The Jewish people had a reputation of being anti-sport because they could not participate in the Olympic Games. Unlike today, the Greeks competed in the nude (although some would say that some of today’s track suits almost qualify), and the Hebrews would not strip down all the way. Nevertheless, the Jewish people were fans of the most popular Roman spectator sport. The arena in the movie based on Ben Hur was actually modelled (fairly accurately) after a chariot arena in Jerusalem. Perhaps the difference between the popularity of the Olympics and the chariot races was that women were able to watch the latter.
Paul was familiar with training for boxing, but seems to be a bigger fan of footraces.
Know ye not that they which run in a race run all, but one receiveth the prize? So run, that ye may obtain. And every man that striveth for the mastery is temperate in all things. Now they do it to obtain a corruptible crown; but we an incorruptible. I therefore so run, not as uncertainly; so fight I, not as one that beateth the air: But I keep under my body, and bring it into subjection: lest that by any means, when I have preached to others, I myself should be a castaway. (1 Corinthians 9:24-27)
In that passage Paul mentions the practice of shadow boxing. He makes the spiritual application that we have a real opponent, rather than mere air. Paul believed that one did not compete in sport for a participation trophy; rather one competed to win. He applied that to our spiritual lives. We are not to run just to finish, but to win. “Ye did run well; who did hinder you that ye should not obey the truth?” (Galatians 5:7) Do not give up because someone crossed into your lane or tripped you. Get back up and finish the race.
Wherefore seeing we also are compassed about with so great a cloud of witnesses, let us lay aside every weight, and the sin which doth so easily beset us, and let us run with patience the race that is set before us. (Hebrews 12:1)

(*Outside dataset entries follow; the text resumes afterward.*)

| Formula | Space group | System | Method | Remark | Formation energy [eV per atom] |
|---|---|---|---|---|---|
| SnSeTe | P3m1 | - | LDA | - | -0.22 |
| Ca$_{2}$Ni$_{12}$As$_{4}$P$_{3}$ | P$\bar{6}$, No. 174 | - | PBE | - | -0.56 |
| PdO$_{8}$ICl | R3, No. 146 | - | LDA | - | -0.09 |
| ordered GaP$_{0.25}$As$_{0.75}$ | I$\bar{4}$2m, No. 121 | - | LDA | - | -0.33 |
| Fe$_{2}$GaSi | P$\bar{6}$m2, No. 187 | - | MACE-MPA-0 (machine-learned potential) | - | -0.24 |
| InBNAs | R3m, No. 160 | - | PET-MAD-S 1.6 (machine-learned potential) | - | -0.19 |
| SrYIr4C4 | F222 | - | rSCAN | doubtful: it includes the strain energy of another functional's geometry | 0.07 |
| ordered Ge$_{0.75}$Si$_{0.25}$ | P$\bar{4}$m2, No. 115 | - | r2SCAN | - | 0.01 |
| BaPd$_{2}$P$_{2}$ | I4/mmm, No. 139 | initial space group C2/m | r2SCAN | - | -0.86 |
| ordered WS$_{1.5}$Se$_{0.5}$ | Pmc2$_{1}$, No. 26 | - | LDA | doubtful: it includes the strain energy of another functional's geometry | -0.96 |
| Fe$_{2}$IrPtNi$_{4}$ | Pmm2, No. 25 | - | PET-OMat-S (machine-learned potential) | - | -0.10 |
| Ba$_{2}$TaSnO$_{6}$ | P4/mmm, No. 123 | - | r2SCAN | - | -2.83 |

First-principles data

According to PBE (216 sites), NV⁻ in (−0.4, +0.6, −0.5)%-strained diamond with a back-site germanium impurity has a D value of 2092 MHz, an isotropic part of the ¹³C hyperfine tensor at C1 of 159 MHz and a carbon-13 dipolar hyperfine constant b at the C1 site of 25.9 MHz.
According to PBE spin-spin tensor, ClV⁺ in strained 3C-SiC (3 back Sn atoms, ε = (+0.4, −2, −2)%) has a D value of 1406 MHz and a rhombic fine-structure parameter E of 106 MHz.
According to PBE spin-spin tensor, 3C-SiC:NV⁻ (side C, strain ε = (+0.1%, +2%, −1.9%)) has a D value of 1392 MHz and a rhombic fine-structure parameter E of 613 MHz.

Simulation summary

Compound	Case	Method	Remark	Result
low-density a-InGaZnO4 (ρ = 5.53 g/cm³)	Zn atom (bonded to 3 O and 1 H; to 3 O without the defect; 1.72 Å from the defect) at interstitial H (charge -1; as H on metal; nearest metals Zn at 1.7 Å, Zn at 1.7 Å, Ga at 3.3 Å, Zn at 3.5 Å and In at 3.7 Å)	DFT (r2SCAN)	such values missed their lab check; a learned potential made the glass; usually not the lowest form at this charge	zinc-67 quadrupolar coupling C_Q -15.1 MHz; EFG asymmetry parameter η 0.33
amorphous oxide of In and Zn in the atomic ratio 1:2	Zn atom (bonded to 4 O at 1.92 to 2.05 Å), pristine structure from quench run 1	r²SCAN with semicore states	such values missed their lab check; a learned potential made the glass	zinc-67 quadrupolar coupling C_Q 20.1 MHz
amorphous oxide with a metal composition of In:Ga:Zn = 1:1:2	Zn atom (bonded to 4 O at 1.93 to 2.05 Å) (the higher in coupling of 2 such), pristine structure from quench run 5	HSE06 on r²SCAN geometries	such values missed their lab check; a learned potential made the glass	zinc-67 quadrupolar coupling C_Q 26.6 MHz
amorphous oxide with a metal composition of In:Ga:Zn = 2:1:2	Zn atom (neighbours O at 1.92, 1.92, 2.02 and 2.09 Å; nearest metal Zn at 2.98 Å; 2.65 Å from the defect) at interstitial H (charge +1; as a hydroxyl; nearest metals In at 2.6 Å, Zn at 2.7 Å, In at 2.7 Å, In at 2.7 Å and In at 2.8 Å)	LAK on r²SCAN geometries	such values missed their lab check; a learned potential made the glass	zinc-67 quadrupolar coupling C_Q -26.9 MHz; EFG asymmetry parameter η 0.82
amorphous In-Ga-Zn oxide (In:Ga:Zn = 1:1:4)	Zn atom (bonded to 4 O; 3.50 Å from the defect) at an O vacancy (charge 0; the missing O was bonded to 1 In, 1 Ga and 1 Zn; nearest metals Ga at 1.4 Å, Zn at 1.5 Å, In at 2.8 Å, Ga at 3.3 Å and Zn at 3.5 Å)	HSE06 on r²SCAN geometries	such values missed their lab check; a learned potential made the glass; the sign means little, as η is near 1	zinc-67 quadrupolar coupling C_Q -17.5 MHz
amorphous Ga-Zn oxide (Ga:Zn = 1:5)	Zn atom (bonded to 4 O; 3.11 Å from the defect) at interstitial H (charge -1; as H on metal; nearest metals Ga at 1.6 Å, Zn at 2.0 Å, Zn at 2.8 Å, Zn at 2.9 Å and Zn at 3.1 Å)	HSE06 on r²SCAN geometries	such values missed their lab check; a learned potential made the glass; usually not the lowest form at this charge; includes a lasting rearrangement of the glass	zinc-67 quadrupolar coupling C_Q 30.9 MHz
amorphous oxide with a metal composition of In:Ga:Zn = 1:3:6	Zn atom (bonded to 4 O; 3.57 Å from the defect) at an O vacancy holding two H (charge 0; as two H on metals; the missing O was bonded to 1 Ga and 3 Zn; nearest metals Ga at 1.9 Å, Zn at 2.0 Å, Zn at 2.0 Å, Zn at 2.3 Å and Ga at 3.4 Å)	LAK on r²SCAN geometries	such values missed their lab check; a learned potential made the glass	zinc-67 quadrupolar coupling C_Q -17.0 MHz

Simulation summary

Rb3Na6SbAs2O12 (space group I222) was studied in HSE06 (remark: doubtful: it includes the strain energy of another functional's geometry), where its energy of mixing from RbNa2SbO4 and RbNa2AsO4 in the I-42m structure equals 3.446 meV/atom.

{"compound": "CrNi4", "space_group": "I4/m", "system": "same cell size and shape as NbNi4", "method": "DFT (PBEsol)", "mean nearest-neighbour distance [angstrom]": 2.511, "mean bond length between the Cr site and its 12 nearest neighbours [angstrom]": 2.533}
{"compound": "Ga3AsBi2", "space_group": "P3m1", "system": "same cell size and shape as Ga3AsSb2", "method": "DFT (PBEsol)", "mean nearest-neighbour distance [angstrom]": 2.537, "mean bond length between the Bi site and its 4 nearest neighbours [angstrom]": 2.638}
{"compound": "Ti4Ir7Ge6", "space_group": "Im-3m", "system": "same cell size and shape as Ti4Co7Ge6", "method": "DFT (PBEsol)", "mean nearest-neighbour distance [angstrom]": 2.422, "mean first-shell distance ⟨R⟩ for the Ir site [angstrom]": 2.377}
{"compound": "CoNiGe4", "space_group": "R-3m", "system": "same cell size and shape as RuNiGe4", "method": "r2SCAN meta-GGA", "mean nearest-neighbour distance [angstrom]": 2.483, "mean bond length between the Co site and its 8 nearest neighbours [angstrom]": 2.481}
{"compound": "RhCo6Ni5", "space_group": "P3m1", "system": "+1.6% strain along the [0001] axis, no transverse cell relaxation", "method": "DFT (PBE)", "mean nearest-neighbour distance [angstrom]": 2.494, "shortest Rh nearest-neighbour distance [angstrom]": 2.531, "longest Rh–X distance (X = first-shell neighbor) [angstrom]": 2.657}
{"compound": "Cd6Te5Se", "space_group": "P31m", "system": "(0001) biaxial strain, ε∥ = +2.4%, ε⊥ = 0", "method": "DFT (PBE)", "mean nearest-neighbour distance [angstrom]": 2.835, "shortest Se nearest-neighbour distance [angstrom]": 2.738, "longest Se–X distance (X = first-shell neighbor) [angstrom]": 2.760}
{"compound": "fcc silver", "method": "DFT (PBEsol)", "remark": "doubtful", "mean nearest-neighbour distance [angstrom]": 2.865, "mean bond length between the Ag site and its 12 nearest neighbours [angstrom]": 2.865}
{"compound": "HfZrS2Se2", "space_group": "P-3m1", "system": "(0001) biaxial strain, ε∥ = +2%, ε⊥ = 0", "method": "PBE+D3(BJ)", "mean nearest-neighbour distance [angstrom]": 2.627, "shortest S nearest-neighbour distance [angstrom]": 2.568, "longest S–X distance (X = first-shell neighbor) [angstrom]": 2.568}
{"compound": "Zr2N", "space_group": "P42/mnm", "system": "same cell size and shape as Ti2N", "method": "r2SCAN meta-GGA", "mean nearest-neighbour distance [angstrom]": 2.045, "mean bond length between the Zr site and its 3 nearest neighbours [angstrom]": 2.079}
{"compound": "FeS", "system": "sheet, +0.75% uniaxial strain in its plane, at right angles to a shortest lattice vector", "method": "DFT (PBEsol)", "mean nearest-neighbour distance [angstrom]": 2.154, "thickness between the outermost atoms [angstrom]": 2.438, "shortest S nearest-neighbour distance [angstrom]": 2.154, "longest S–X distance (X = first-shell neighbor) [angstrom]": 2.160, "in-plane lateral strain [%]": -0.523}
{"compound": "In3Al2As3Bi2", "space_group": "Cm", "system": "on the lattice of In3Al2As3Sb2", "method": "DFT (PBE)", "mean nearest-neighbour distance [angstrom]": 2.624, "mean bond length between the Bi site and its 4 nearest neighbours [angstrom]": 2.780}
{"compound": "Ga2Al2N3Sb", "space_group": "Pm", "system": "same cell size and shape as Ga2Al2N3As", "method": "DFT (PBEsol)", "mean nearest-neighbour distance [angstrom]": 1.970, "mean bond length between the Sb site and its 4 nearest neighbours [angstrom]": 2.478}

Computed values

Hf<sub>2</sub>ZrIrAu<sub>2</sub>Al<sub>3</sub> (No. 38) by DFT-r2SCAN => magnitude of e²qQ/h at the Zr site 20.1 MHz, highest pure quadrupole resonance frequency of zirconium 5.66 MHz
Mn<sub>2</sub>Ni<sub>3</sub>Pt<sub>3</sub> (No. 47) by DFT-r2SCAN => unscreened plasma frequency 5.13 eV, r.m.s. Fermi speed 4.99 ×10⁵ m/s, figure of merit ρ<sub>0λ</sub> 10.8 ×10⁻¹⁶ Ω m², minimum plasma energy ħω_p 5.02 eV, maximum plasma frequency 5.26 eV, electrical resistivity times electron mean free path (ρ·λ) for transport along the best axis 10.1 ×10⁻¹⁶ Ω m²
Y<sub>2</sub>CoAs (No. 38) by DFT-r2SCAN => per-atom electron population of the occupied As(4p) states 4.0, band center ε_4p − E<sub>F</sub> of occupied As states -3.51 eV
Ti<sub>5</sub>Si (No. 155) by DFT-r2SCAN => Ti–Ti nearest-neighbor distance 2.67 angstrom, minimum Ti–Si interatomic distance 2.70 angstrom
Calculated properties

| compound | space group | case | theory | result |
|---|---|---|---|---|
| Ti-Ru-Ag-Al compound TiRuAgAl | I-4m2, no. 119 | (100) surface plane, 3.7 Å thin film | r2SCAN+rVV10 | calculated Eg 0.00 eV |
| rhodium zinc boride (Rh6Zn5B) | Immm, no. 71 | (001) surface plane, 12.2 Å thin film | r²SCAN | specific surface energy 1.74 J/m2 |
Compound, Symmetry, System, Theory, Remark, Result
MgCuAs, No. 129, -, r2SCAN, -, magnetic moment 0.0 μB per atom
InSn4Te5, No. 166, -, r2SCAN, -, bulk modulus 43 GPa
ScIn, No. 123, -, r2SCAN, the magnetic order is undecided, magnetic moment 0.0 μB per atom
Rb2SnTe5, No. 140, -, r2SCAN, -, electronic permittivity by r2SCAN 11.83
ZnBeGe2N4, I-4, (110) surface, r2SCAN, -, surface energy 2.1 J/m²
Ba(C6H4O2N)(NO3), No. 2, -, HSE06, -, computed band gap 4.5 eV
Au8Cd, I4/mmm, (100) surface, r2SCAN, -, work function 4.7 eV
Y2SeS2, Immm, -, r2SCAN+rVV10, -, volume 27 Å³ per atom
Mn2Pd7Sn3, No. 139, (100) surface, r2SCAN, -, surface energy 1.2 J/m²
ZrNCl, No. 166, -, r2SCAN+rVV10, -, shear modulus 27 GPa; Young's modulus 69 GPa
CaFe4Al8, No. 139, -, r2SCAN, -, volume 15 Å³ per atom
MgAl2SiN4, No. 121, -, diffusion Monte Carlo on cohesion (with LDA's fixed nodes), -, cohesive energy by diffusion Monte Carlo 5.55 eV per atom
Sr2Ca2P2O, No. 139, -, r2SCAN, -, formation energy -1.9 eV per atom
KCdGeAs2, No. 2, -, DD-r2SCANH with spin-orbit coupling, -, excess of the least direct gap over the band gap by DD-r2SCANH 0.12 eV
Ca5Al9, No. 166, -, r2SCAN, -, shear modulus 37 GPa; Young's modulus 90 GPa
Mn3Pd5, No. 65, -, r2SCAN, -, bulk modulus 150 GPa
Sr3SnS4, No. 65, -, r2SCAN+rVV10, -, magnetic moment 0.0 μB per atom
NdNiC2, No. 38, -, r2SCAN, -, volume 13 Å³ per atom
Heusler Ru2MnSn, -, -, r2SCAN, -, bulk modulus 204 GPa
Ba2ScO4, I4/mmm, -, r2SCAN, the magnetic order is undecided, largest atomic moment 0.29 μB; magnetisation 0.10 T; size of the spin polarisation at Fermi level 100 %; lead of parallel spins over the best other order 5 meV per magnetic atom
cheremnykhite (Pb3Zn3V2TeO14), -, -, r2SCAN, -, formation energy -1.8 eV per atom
Cu2MgSiSe4, No. 31, -, r2SCANh, -, formation energy -0.7 eV per atom
Sr6Nb7O21, No. 148, -, r2SCAN, -, density 5.54 g/cm³; energy above competing phases 4 meV/atom; cohesive energy 6.52 eV/atom; states at Fermi level 0.22 per eV per atom
LiNb2O5, No. 1, -, HSE06, -, computed least direct gap 1.77 eV; computed band gap with spin-orbit coupling 1.77 eV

DFT results

Formula	System	Functional	Remark	Result
Ru(0001)-(2×2) with 0.25 ML of O in hcp sites	surface Ru atom (bonded to O and 9 Ru, and to I of the adsorbate; 1.1 Å below the adsorbate-free surface's top heavy atom; one of 3 alike) beside intact adsorbed HfI4, areal coverage of 0.99 per square nanometer	RPBE ΔSCF on r2SCAN+rVV10 geometries	its lab check passed, but had no case like this; partly dissociated, with a bond stretched by over 18%; a bond of the surface opens	core-level Ru 3d5/2 binding energy (from the Fermi level, calibrated to one measured line) 280.09 eV; core-level Ru 3d5/2 binding-energy shift (relative to the substrate's own line) 0.10 eV
O vacancy occupied by a single H atom in a-Ga2O3	Ga-bound H in charge state 0, bond length 1.54 Å, min. H···O separation 2.86 Å	DFT-r2SCAN	a learned potential made the glass	Bader charge of H -0.34 e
We ran r²SCAN on Bi3GaS6 in Cmc21 and found that its magnetization M is 0.00 Bohr magnetons per atom.

We ran r²SCAN on ordered Mg$_{0.25}$Cd$_{0.75}$O in P$\bar{4}$3m and found that its magnetization M is 0.00 Bohr magnetons per atom.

Whether it were Paul or Priscilla, or James or someone else, who wrote the letter to the Hebrew believers, the writer uses the races to teach a lesson. After writing about a number of men and women who acted by faith, the writer says that they ran their races and are now in the stands as spectators. How much faster would somebody run if they knew that Jesse Owens, Paavo Nurmi, Jim Thorpe, or Usain Bolt were watching the race? In the same way, we are to run to show that we can stand on the shoulders of giants. (I know, that is a mixed metaphor.) Actually, this writer would be more of a fan of the Flying Finn than of the others I mentioned, because this is a distance race, a race that requires patience.
The Bible doesn’t specifically mention the chariot races that were so popular at the time, but it does mention sports. With the Olympic Games coming up in Brazil in a couple of months, perhaps we can watch those events and be encouraged in our spiritual run.